Once the movie moves past its prologue, it quickly proves it knows how to scare. Simply put, THE CONJURING is a horror movie in the classic haunted house mold. The director James Wan clearly went to school on films like THE CHANGELING (1980), largely eschewing the kind of scares, especially the false ones, that horror movies indulge in. Instead, it nicely plays the tension, using things like a visibly empty room to equal effect as the face of (Japanese style-influenced) ghost. By far the film’s scariest sequence uses a clap, a box of matches, a pair of hands, an old dusty basement, and a children’s ball. It does end with a reveal of a gross ghoulie, but that reveal stands on equal ground with those common objects and locales.
As the film progresses, the presence of the supernatural becomes increasingly overt and visible and the scares never reach the same heights. That said, there are still several frightening moments that, in another film, would be wholly satisfying. It is only in comparison to this early peak that it suffers.
The director James Wan guided the quintessential torture horror film SAW and the fairly modern horror INSIDIOUS, neither of which are to my particular tastes but were objectively well made. Still he refuses to rely on any of the tricks he employed with those; he employs a style that fits the story instead. Predominantly using long, big shots, Wan makes great use of shadow and darkness. He lets the viewers dwell in those places, forces us to scan the surroundings and begin to conjure monsters that might not be there at all. By dodging the jittery, quick cut approach to horror that most modern horror films use now, the moments where he does indulge by spinning the camera rapidly 360 degrees or rapid shots of a sheet flapping in the air have impact and weight. They aren’t just style, they are substance.

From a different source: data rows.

{"compound": "FeNa₂Se₂", "space_group": "No. 72", "system": "double counting: following, kelvin: 600", "method": "PBEsol+DMFT at 600 K, paramagnetic", "gap of the paramagnet by DMFT [eV]": 1.4, "paramagnet's largest lasting local moment along one axis by DMFT [μB]": 3.8, "largest instantaneous local moment along one axis by DMFT [μB]": 3.79}
{"compound": "CrSrCl₄", "space_group": "No. 140", "system": "double counting: following, kelvin: 600", "method": "PBEsol+DMFT at 600 K, paramagnetic", "gap of the paramagnet by DMFT [eV]": 2.8, "paramagnet's largest lasting local moment along one axis by DMFT [μB]": 4.0, "largest instantaneous local moment along one axis by DMFT [μB]": 4.03}
{"compound": "Li2CoSiO4", "space_group": "I-42m", "system": "double counting: following, kelvin: 600", "method": "PBEsol+DMFT at 600 K, paramagnetic", "gap of the paramagnet by DMFT [eV]": 4.9, "paramagnet's largest lasting local moment along one axis by DMFT [μB]": 2.9, "largest instantaneous local moment along one axis by DMFT [μB]": 2.89}
{"compound": "chromium dichloride (CrCl₂)", "space_group": "No. 58", "system": "double counting: following, kelvin: 600", "method": "PBEsol+DMFT at 600 K, paramagnetic", "gap of the paramagnet by DMFT [eV]": 1.8, "paramagnet's largest lasting local moment along one axis by DMFT [μB]": 3.9}
{"compound": "VCrO₃", "space_group": "No. 148", "system": "double counting: following, kelvin: 600", "method": "PBEsol+DMFT at 600 K, paramagnetic", "gap of the paramagnet by DMFT [eV]": 0.7, "paramagnet's largest lasting local moment along one axis by DMFT [μB]": 2.9}
{"compound": "lithium nickel dioxide (LiNiO₂)", "space_group": "No. 59", "system": "double counting: following, kelvin: 600", "measured": "LiNiO2 (R-3m): band gap 0.4 eV (powder)", "method": "PBEsol+DMFT at 600 K, paramagnetic", "gap of the paramagnet by DMFT [eV]": 0.0, "mass enhancement by DMFT": 3.9, "electronic heat capacity coefficient γ by DMFT, per formula unit [mJ/(mol K²)]": 10.0, "paramagnet's largest lasting local moment along one axis by DMFT [μB]": 0.8, "largest instantaneous local moment along one axis by DMFT [μB]": 1.38}
{"compound": "V₂Cs₃Cl₉", "space_group": "No. 164", "system": "double counting: following, kelvin: 600", "method": "PBEsol+DMFT at 600 K, paramagnetic", "gap of the paramagnet by DMFT [eV]": 0.7, "paramagnet's largest lasting local moment along one axis by DMFT [μB]": 2.0, "largest instantaneous local moment along one axis by DMFT [μB]": 2.24}
{"compound": "LaYMn2O6", "space_group": "Pmc21", "system": "double counting: following, kelvin: 600", "method": "PBEsol+DMFT at 600 K, paramagnetic", "gap of the paramagnet by DMFT [eV]": 1.1, "paramagnet's largest lasting local moment along one axis by DMFT [μB]": 3.9, "largest instantaneous local moment along one axis by DMFT [μB]": 3.97}
{"compound": "spinel zinc chromite", "system": "double counting: following, kelvin: 600", "method": "PBEsol+DMFT at 600 K, paramagnetic", "gap of the paramagnet by DMFT [eV]": 3.0, "paramagnet's largest lasting local moment along one axis by DMFT [μB]": 2.9, "largest instantaneous local moment along one axis by DMFT [μB]": 3.05}
{"compound": "Mg2AlCr3O8", "space_group": "R-3m", "system": "double counting: following, kelvin: 600", "method": "PBEsol+DMFT at 600 K, paramagnetic", "gap of the paramagnet by DMFT [eV]": 2.7, "paramagnet's largest lasting local moment along one axis by DMFT [μB]": 2.9, "largest instantaneous local moment along one axis by DMFT [μB]": 3.07}
{"compound": "ScNiLa₂O₆", "space_group": "No. 14", "system": "double counting: following, kelvin: 600", "method": "PBEsol+DMFT at 600 K, paramagnetic", "gap of the paramagnet by DMFT [eV]": 0.4, "paramagnet's largest lasting local moment along one axis by DMFT [μB]": 1.0, "largest instantaneous local moment along one axis by DMFT [μB]": 1.33}
{"compound": "MnB2O4", "space_group": "Pbcn", "system": "double counting: following, kelvin: 600", "method": "PBEsol+DMFT at 600 K, paramagnetic", "gap of the paramagnet by DMFT [eV]": 5.2, "paramagnet's largest lasting local moment along one axis by DMFT [μB]": 4.9, "largest instantaneous local moment along one axis by DMFT [μB]": 4.88}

However, I am, admittedly, something of a scaredy cat. As covered on this site before, I’m not a huge horror fan so perhaps my judgment is off here. I don’t think so, but just letting you, the buyer, beware. (To mutilate a cliché.) I do, however, see a lot of movies and think I’m a pretty good judge of performances. So, perhaps it will hold more water than my scare assessment when I tell you that the principals are good. Really, really good. They might’ve signed on for a horror movie, but they do not phone it in. I have seen Patrick Wilson put in significantly less effort in “more respectable” genres. Supporting players—yes, even the kids—also show up and do their parts well.
The film is not flawless, of course, and the biggest strike against it is the why of it all. It is a perfectly serviceable origin for the evil that is afflicting them, I suppose, but there are two problems for anyone who has a.) knowledge of history and b.) seen a haunted house movie before. Maybe it is a case of proving that “they’re only clichés because they are true,” but there is nothing here you have not seen before. Plus, it is sort of tangentially related to witch trials, which are now regarded as cases of mass hysteria, not actual slaying of pointed hated, cat loving, green skinned magic practitioners. So accept that a good movie can come from a cliché riddled foundation if you decide to take this one in.
Gore hounds and nudity appreciators might leave the theatre a bit disappointed. The movie’s rated R but I’m actually a bit surprised by that. I’d guess it is entirely due to intensity because there is little to no visible bloodshed and absolutely no one wearing less than a full outfit at any time.
This is an unexpected recommendation from me. I really, truly enjoyed it and I think it’s the most pleasant surprise (if you can call a horror movie pleasant) of this summer movie season.